India’s farmers will call off a long-running protest after the government concedes to a clutch of pending demands, including assurances to consider guaranteed prices for all produce, not just rice and wheat, union leaders have said.
“We have decided to call off the protest as most of our demands have been accepted by the government,” Jagmohan Singh of Bhartiya Kisan Union (Indian Farmers Union), who attended a meeting of farmer unions on Thursday, told Al Jazeera.
Tens of thousands of farmers had staged the year-long protest to persuade Prime Minister Narendra Modi to repeal three new laws passed in September last year.
The government said the laws were aimed at modernising India’s vast agriculture sector and would increase the income of the farmers by giving them more choices to sell their produce.
But the farmers said the laws would give private corporations control over the sector and deprive them of a minimum support price (MSP) guaranteed by the government for their produce.
Last month, Modi made a surprise U-turn, apologising to the nation in a TV address and saying he would roll back the controversial legislations.
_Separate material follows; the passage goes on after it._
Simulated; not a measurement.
{"formula": "Sc4CNS2", "space_group": "P-3m1", "property": "Bader charges", "method": {"name": "r²SCAN, with Bader's analysis of the density", "program": "our DFT code", "known_error": "In our tests on over 100 crystals, our DFT code's and VASP's mean charges of an element differed by 0.01 e in the median, and by about 0.3 e at most, in perchlorates, where our DFT code's match a calculation with all the electrons."}, "notes": ["A Bader charge is not an oxidation state: in a salt it's usually smaller, and in an alloy it also counts how the atoms share the space.", "Our own script averages the atoms' charges, and gives any maximum of the density on a bond between two like atoms of a non-metal or metalloid to those atoms.", "Electrons between the atoms, as in an electride, count as an atom's unless the density has a maximum there."], "values": {"mean_charges_e": {"Sc": 1.75, "C": -2.18, "N": -1.99, "S": -1.41}, "mean_basin_volumes_Å3": {"Sc": 9.8, "C": 17.8, "N": 15.8, "S": 23.1}}, "structure": {"cell": {"a": 3.407, "c": 11.815}, "sites": [["Sc", "2d", "1/3", "2/3", 0.1027], ["Sc", "2d", "1/3", "2/3", 0.3991], ["C", "1a", 0, 0, 0], ["N", "1b", 0, 0, 0.5], ["S", "2d", "1/3", "2/3", 0.7447]], "relaxed_in": "r²SCAN", "starting_structure": "a calculated one from the Open Quantum Materials Database"}, "ground_state": {"method": "r²SCAN", "program": "our DFT code", "energy_above_hull_meV_per_atom": 43, "magnetic_order": "none"}, "run_times": {"this_property": ["Our DFT code, r²SCAN single point with Bader charges (8 atoms, 972 k-points): 26 s on 4 vCPUs (Intel Xeon)."]}}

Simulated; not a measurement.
{"series": "addition to dangling bonds, as the site changes (reaction: GeCl₂(g) → GeCl₂*; crystal: Ge; face: (001)-2×1; cover of the other sites: none)", "what_changes": "the site", "about": "These values are gathered from the members' own records, and the series may have further members that aren't given here. A pair of members is compared in the methods that have both. The methods disagree on it if two put it in opposite orders, each by more than any stated margin, and it's otherwise too close to tell if one is within that margin. Signs are counted likewise. A percentage is null where the mean size is within the margin. Agreement between methods doesn't show that they're right.", "quantities": [{"quantity": "the reaction energy, in eV", "methods_and_checks": ["Plane-wave PAW DFT on slabs in the DFT code, with no zero-point terms. A learned potential proposed the structures, r²SCAN+rVV10 converged them, and any other method is a single point on those. This sort of step missed our check against measurements. Against the measured activation energy of acetylene's sticking on Si(001), with zero-point terms added and the lowest of our mechanisms, r²SCAN+rVV10 was 0.50 eV too low (311% of its size). On the same structures the error was 0.48 eV (302%) in HSE06-D3(BJ), 0.41 eV (255%) in rev-vdW-DF2, 0.01 eV (6%) in RPBE. An apparent activation energy of sticking is only a rough measure of the saddle's energy from the gas. RPBE has no dispersion term, so can put a state that dispersion binds, as it does a large adsorbed molecule, far too high. The methods' agreement is therefore also counted without it."], "members": [{"member": "at neighbouring atoms of two dimers in one row (bare Ge and bare Ge)", "r²SCAN+rVV10": -1.61, "HSE06-D3(BJ)": -1.66, "rev-vdW-DF2": -1.26, "RPBE": -0.66}, {"member": "at the two atoms of one dimer (bare Ge and bare Ge)", "r²SCAN+rVV10": -1.4, "HSE06-D3(BJ)": -1.44, "rev-vdW-DF2": -0.95, "RPBE": -0.41}], "agreement": {"margin": 0.03, "all methods but RPBE": {"on_each_member's_sign": {"agree": 2, "disagree": 0}, "on_each_pair's_order": {"agree": 1, "disagree": 0}}, "all methods": {"on_each_member's_sign": {"agree": 2, "disagree": 0}, "on_each_pair's_order": {"agree": 1, "disagree": 0}}, "HSE06-D3(BJ) against r²SCAN+rVV10": {"on_each_member's_sign": {"agree": 2, "disagree": 0}, "on_each_pair's_order": {"agree": 1, "disagree": 0}, "mean_difference": -0.045, "mean_absolute_difference_as_percent_of_the_mean_size": 3.0, "mean_absolute_difference_in_changes_between_members_as_percent_of_their_mean_size": 4.8}, "rev-vdW-DF2 against r²SCAN+rVV10": {"on_each_member's_sign": {"agree": 2, "disagree": 0}, "on_each_pair's_order": {"agree": 1, "disagree": 0}, "mean_difference": 0.4, "mean_absolute_difference_as_percent_of_the_mean_size": 26.6, "mean_absolute_difference_in_changes_between_members_as_percent_of_their_mean_size": 47.6}, "RPBE against r²SCAN+rVV10": {"on_each_member's_sign": {"agree": 2, "disagree": 0}, "on_each_pair's_order": {"agree": 1, "disagree": 0}, "mean_difference": 0.97, "mean_absolute_difference_as_percent_of_the_mean_size": 64.5, "mean_absolute_difference_in_changes_between_members_as_percent_of_their_mean_size": 19.0}}}]}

His announcement came ahead of crucial regional elections in ”grain bowl” states of Uttar Pradesh and Punjab.
‘Huge victory for farmers’
Visuals shared by journalists and news organisations on social media showed many farmers removing tents from the main protest site at Singhu outside capital New Delhi on Thursday.
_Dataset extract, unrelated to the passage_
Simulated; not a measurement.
{"formula": "HoCu3Mn4O12", "space_group": "Im-3", "property": "band gap", "method": {"name": "HSE06, without phonons or spin–orbit coupling", "program": "our DFT code", "known_error": "In our tests HSE06 and r²SCAN disagreed on which magnets are half-metals, as on Co₂MnSi and Co₂FeSi, and we have no test of one spin's gap against measurement."}, "notes": ["HSE06 exaggerates a metal's splitting of the spins, and can make a half-metal of one that really has no such gap, or no moments.", "The calculation keeps the crystal's symmetry, so it could miss a gap that needs orbitals or charges to order, or atoms to pair.", "The remaining notes are on the crystal's structure and ground state.", "Ho is calculated as trivalent, with its 4f electrons held in the core, so their moment and levels are left out. Its PAW file is pslibrary's, regenerated with an added f projector that was set by agreement with VASP.", "r²SCAN binds monovalent Cu in oxides too weakly against divalent Cu and the metal, by about 0.1 eV for each Cu atom in our test against measurement. So it makes Cu₂O unstable against CuO and Cu, though the real one is stable.", "r²SCAN+U can choose the wrong magnetic order, or give one to a crystal that really has none."], "caution": "The crystal's structure or ground state is in some doubt; see the notes after the results.", "values": {"band_gap_eV": 0.0, "gap_of_one_spin_eV": 3.35, "sizes_of_the_largest_moments_within_atomic_spheres_μB": {"Mn": 2.9, "Cu": 0.72}}, "structure": {"cell": {"a": 7.247}, "sites": [["Ho", "2a", 0, 0, 0], ["Cu", "6b", 0, 0.5, 0.5], ["Mn", "8c", 0.25, 0.25, 0.25], ["O", "24g", 0, 0.1767, 0.2973]], "relaxed_in": "r²SCAN+U (U = 1.7 eV on Mn)", "starting_structure": "a calculated one from the Materials Project"}, "ground_state": {"method": "r²SCAN+U", "program": "our DFT code", "energy_above_hull_meV_per_atom": 12, "band_gap_eV": 0.0, "magnetic_order_without_4f_moments": "ferrimagnetic"}, "notes_on_the_results": {"notes": ["It is a half-metal in HSE06: the minority spin has a gap of 3.35 eV, with the Fermi level about 1.7 eV above the gap's lower edge.", "In r²SCAN+U it is a half-metal too.", "The remaining notes are on the crystal's structure and ground state.", "The crystal comes out as a metal with its U, which suits insulators: a U favours moments, and an order of charges or orbitals that would open a gap can be missed."]}, "run_times": {"this_property": ["Our DFT code, HSE06 single point with band energies, 2 runs (20 atoms, 5×5×5 k-mesh, bands at 4 k-points, spin-polarised): 5.7 to 7.1 min each on 16 vCPUs (AMD EPYC).", "Our DFT code, PBEsol+U single point, 6 runs (20 atoms, 3×3×3 k-mesh, spin-polarised): 9 to 20 s each on 4 vCPUs (AMD EPYC), summing to 92 s.", "Our DFT code, PBEsol+U search for the lowest filling of the orbitals (20 atoms, 3×3×3 k-mesh, spin-polarised, light settings): 8 s on 4 vCPUs (AMD EPYC).", "Together these used 3.5 vCPU-hours."]}}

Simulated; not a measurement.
{"formula": "TmWO4Cl", "space_group": "P-1", "property": "band gap", "method": {"name": "HSE06, without phonons or spin–orbit coupling, but for the values that name the coupling", "program": "our DFT code"}, "notes": ["HSE06's band edges were sought on its k-mesh, at points where the ground state's bands lie at or near their edges, and where its own levels pointed to a narrower gap. So a place that symmetry doesn't fix is usually taken from those bands, and is only rough.", "Real 4f levels can lie within the gap, and absorb light below it.", "Coordinates of k are in the reciprocal axes of the conventional cell.", "The remaining notes are on the crystal's structure and ground state.", "Tm is calculated as trivalent, with its 4f electrons held in the core, so their moment and levels are left out. Its PAW file is pslibrary's, regenerated with an added f projector that was set by agreement with VASP.", "Tm's empty 4f level may really lie below the conduction band, and narrow the gap.", "The ground state's values with spin–orbit coupling are our DFT code's without it, plus the changes that VASP finds in r²SCAN, since our DFT code can't add it with our PAW files that hold 4f electrons in the core."], "values": {"band_gap_eV": 4.73, "gap_type": "indirect", "valence_top_at": "zone-boundary point k = (0, 0.5, 0)", "conduction_bottom_at": "zone-boundary point k = (0, 0, 0.5)", "least_direct_gap_eV": 5.01, "least_direct_gap_at": "near k = (0.18, −0.23, 0.02)", "band_gap_with_spin_orbit_eV": 4.68, "least_direct_gap_with_spin_orbit_eV": 4.95}, "structure": {"cell": {"a": 5.904, "b": 6.513, "c": 6.859, "alpha": 73.71, "beta": 76.99, "gamma": 70.55}, "sites": [["Tm", "2i", 0.2419, 0.2024, 0.3687], ["W", "2i", 0.3817, 0.3553, 0.7646], ["O", "2i", 0.092, 0.5194, 0.6991], ["O", "2i", 0.3581, 0.2526, 0.0321], ["O", "2i", 0.4195, 0.4752, 0.3108], ["O", "2i", 0.4759, 0.1288, 0.631], ["Cl", "2i", -0.0005, 0.031, 0.7303]], "relaxed_in": "r²SCAN", "starting_structure": "a calculated one from the Materials Project"}, "ground_state": {"method": "r²SCAN", "program": "our DFT code", "energy_above_hull_meV_per_atom": 0, "band_gap_eV": 3.84, "band_gap_with_spin_orbit_eV": 3.79, "magnetic_order_without_4f_moments": "none"}, "notes_on_the_results": {"notes": ["The gap with spin–orbit coupling is HSE06's, less the 0.05 eV that the coupling takes from the gap in VASP's r²SCAN on this structure. That is only an estimate. The least direct gap with it is estimated in the same way. The coupling can't be added in our DFT code, since our PAW files with 4f electrons in the core are only scalar-relativistic."], "on_the_method": {"known_error": "In our tests on 35 oxides of early transition metals to which it gave over 4 eV, HSE06's gap was always wider than the measured one, mostly an edge of absorption, by 1.0 eV on average."}}, "run_times": {"this_property": ["Our DFT code, HSE06 single point with band energies (14 atoms, 24 k-points, bands at 8 k-points): 2.9 min on 16 vCPUs (Intel Xeon)."]}}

Farmers start removing tents from their protest site in Singhu on Delhi-Haryana
"We are preparing to leave for our homes, but the final decision will be taken by Samyukt Kisan Morcha," a farmer says pic.twitter.com/rzRjPkPfE1
— ANI (@ANI) December 9, 2021
A victory march will be held on Saturday to celebrate the campaign’s victory against the laws, Balbir Singh Rajewal said at one of the protest camps on the outskirts of New Delhi, The Press Trust of India news agency reported.
“It is a huge victory for the farmers,” Singh told Al Jazeera. “This is a big loss for Narendra Modi.”
Balbir Singh Rajewal, a senior leader of a coalition of farmers’ unions, the Samyukta Kisan Morcha (United Farmers’ Front) said they have “received a letter from the government which has conceded to our requests”.
But farmers’ leaders would meet on January 15 to review progress on the government’s assurances, Rajewal told a news conference.
“We will resume our protests if the government moves away from the assurances,” said Gurnam Singh Charuni, another farmers’ leader.
From Saturday, farmers will start leaving the protest site on the outskirts of the Indian capital of New Delhi, they said.
The government will set up a panel of growers and government officials to find ways of ensuring MSP for all farm produce, according to the letter. At present, the government buys mainly rice and wheat at such guaranteed prices, benefiting barely 6 percent of India’s farmers.
Agriculture, which accounts for nearly 15 percent of India’s $2.7-trillion economy, is the livelihood of more than half its population of 1.3 billion.
Jagmohan Singh said the government accepted their demands because of a campaign started by the farmers against Modi’s Bharatiya Janata Party (BJP). He warned that if the government backtracks from its accepted demands, the farmers will hit the streets again.
“If they take a U-turn on MSP or the cases are not withdrawn against farmers by all the agencies, we will come back with our protest programme,” Singh told Al Jazeera.